I have always loved the piano music of Frédéric Chopin, but had grown weary of the uniform and standardized perfection of recordings available and I was longing for someone to come along and try something different. And one day, on a long flight to London, I thought: why don't I do it myself? (Arnalds)
Listen to the Nocturne in C Minor - it seems to have been recorded on a rainy autumn afternoon, maybe in a bar, with people chatting in the background and kids playing. A very private setting, maybe much more in line with how it was played most often many, many decades ago. Here Ott and Arnalds have re-imagined Chopin for the 21st century, but with a distinct approach towards regaining some of the intimacy of the private performance.
I recently listened to the ZAREK trio playing Renaissance and early Baroque music in a beer lab in Brixton, London. The gig took place upstairs on an open balcony, while other visitors below kept chatting. At first, I thought the hum would disturb the performance, but somehow the laughter and general hubbub from below added to the relaxed enjoyment of some really good music upstairs.
We are so used to listening to pristine recordings or sitting quietly and very still during concerts; often forgetting that classical music is and should be part of the real world.

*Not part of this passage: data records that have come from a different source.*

Computed properties of K2VBr6 (Fm-3m)

The starting structure is a calculated one from the Alexandria database (agm002282236).

The geometry is from r2SCAN (our DFT code, 500 eV cutoff) under symmetry constraints. Values from PBEsol (our DFT code) and the machine-learned potential PET-OMat-S follow a separate relaxation.

Computing times, on virtual CPUs of a shared AMD EPYC server
Method | k-points | One run
r2SCAN (our DFT code) | 5×5×5 | 56 s on 1 CPU
r2SCAN (VASP) | 5×5×5 | not given
PBEsol (our DFT code) | 5×5×5 | 28 s on 1 CPU
r2SCAN+SOC (VASP) | 5×5×5 | not given
r2SCAN+D3(BJ)-ATM (our DFT code) | 5×5×5 | 41 s on 1 CPU
HSE06 (VASP) | 3×3×3 | not given
PET-OMat-S | n/a | under 1 s on 1 CPU
PBEsol+DMFT (w2dynamics) | 6×6×6 | not given
One run is the wall time to compute the 9-atom cell from scratch, at fixed geometry with those k-points, plus any analysis of its bands, orbitals and charges, which differs between methods. DMFT's k-points and times are for primitive cells, which can have fewer atoms, and one run covers its bands and all the iterations of its loop.

r2SCAN tends to overstate a metal's moments. r2SCAN often misses the gap of magnetic compounds like this one. The formation energy's elemental references include the Br2 molecule. Bulk K2VBr6 was computed with parallel spins. At its relaxed geometry under PBEsol, the lower of two antiparallel starts ends about 25 meV per magnetic atom higher, and no other order was tried. A review of the runs doubts the band gap from r2SCAN (our DFT code), r2SCAN+SOC (VASP) and r2SCAN+D3(BJ)-ATM (our DFT code), as the run may have ended in a false, metastable or unconverged electronic or spin state.

The crystal is cubic (Fm-3m). Its primitive cell in extended XYZ format, in Å:
9
Lattice="0 5.1583 5.1583 5.1583 0 5.1583 5.1583 5.1583 0" pbc="T T T"
K 2.579 2.579 2.579
K 7.737 7.737 7.737
V 0 0 0
Br 2.481 5.158 5.158
Br 7.836 5.158 5.158
Br 5.158 2.481 5.158
Br 5.158 7.836 5.158
Br 5.158 5.158 2.481
Br 5.158 5.158 7.836

Method | Formation energy (eV/atom) | Spin moment per atom (μB) | Volume per atom (Å³) | Bulk modulus (GPa)
r2SCAN | −1.538 | 0.11 | 30.50 | n/a
PBEsol | −1.365 | 0.11 | 29.14 | 16
PET-OMat-S | −1.361 | n/a | 32.38 | 12

It has no band gap in r2SCAN, and the states at the Fermi level are mainly V d. The hybrid HISS in our DFT code has no result, as its electronic state failed the program's own checks. The hybrid HSE06 in our DFT code has no result, as its electronic state failed the program's own checks. Dynamical mean-field theory (PBEsol+DMFT in w2dynamics; U = 5.8 eV and J = 0.64 eV on V d; a static U of 3 eV on Br p) describes the paramagnet at 600 K. Such results depend on U and J, and some true Mott insulators stay metals. The paramagnet is a bad metal, in which d electrons of V scatter too strongly to form quasiparticles, so it has no mass enhancement. It has unscreened d moments of up to 1.1 μB.

At 0 K, PBEsol finds a vibration that is very soft or unstable.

I am really glad that these kinds of gigs are now happening more and more.
I am reading …
The Living Mountain by Nan Shepherd. Mountaineer and poet Nan Shepherd (1893–1981) describes her ventures into the Cairngorm mountains of Scotland, so breathtakingly beautiful at times and shockingly severe and cruel at others. The book reads like a meditation on the magnificence of mountains, the interconnectedness of nature and her (and our?) imaginative relationship with the wild world around us. It is in equal measure a very intense and at times scientific prose and poetic exploration.
And I have to admit that I did not read but listened to it, at night, in bed, in the dark (instead of doomscrolling). You can call it escapism, but I feel that this kind of writing (and there have been many more fantastic new nature writings in recent years) is essential for us to reconnect, re-anchor ourselves within our natural habitat in order, to put it plainly, save the world and ourselves. Shepherd’s descriptions in all their poetic directness hold hope.
Summer on the high plateau can be delectable as honey; it can also be a roaring scourge. To those who love the place, both are good, since both are part of its essential nature. And it is to know its essential nature that I am seeking here. To know, that is, with the knowledge that is a process of living. This is not done easily nor in an hour. It is a tale too slow for the impatience of our age, not of immediate enough import for its desperate problems. Yet it has its own rare value. It is, for one thing, a corrective of glib assessment: one never quite knows the mountain, nor oneself in relation to it. However often I walk on them, these hills hold astonishment for me. There is no getting accustomed to them.
Viewing nature as either disenchanted and close to catastrophe or as this beautiful but strange sphere we are not really able to engage with, is not the answer. Books like The Living Mountain challenge us to rethink our perception of the natural world and our place within it.
…. and with this I will now go for a walk and leave my headphones behind for once.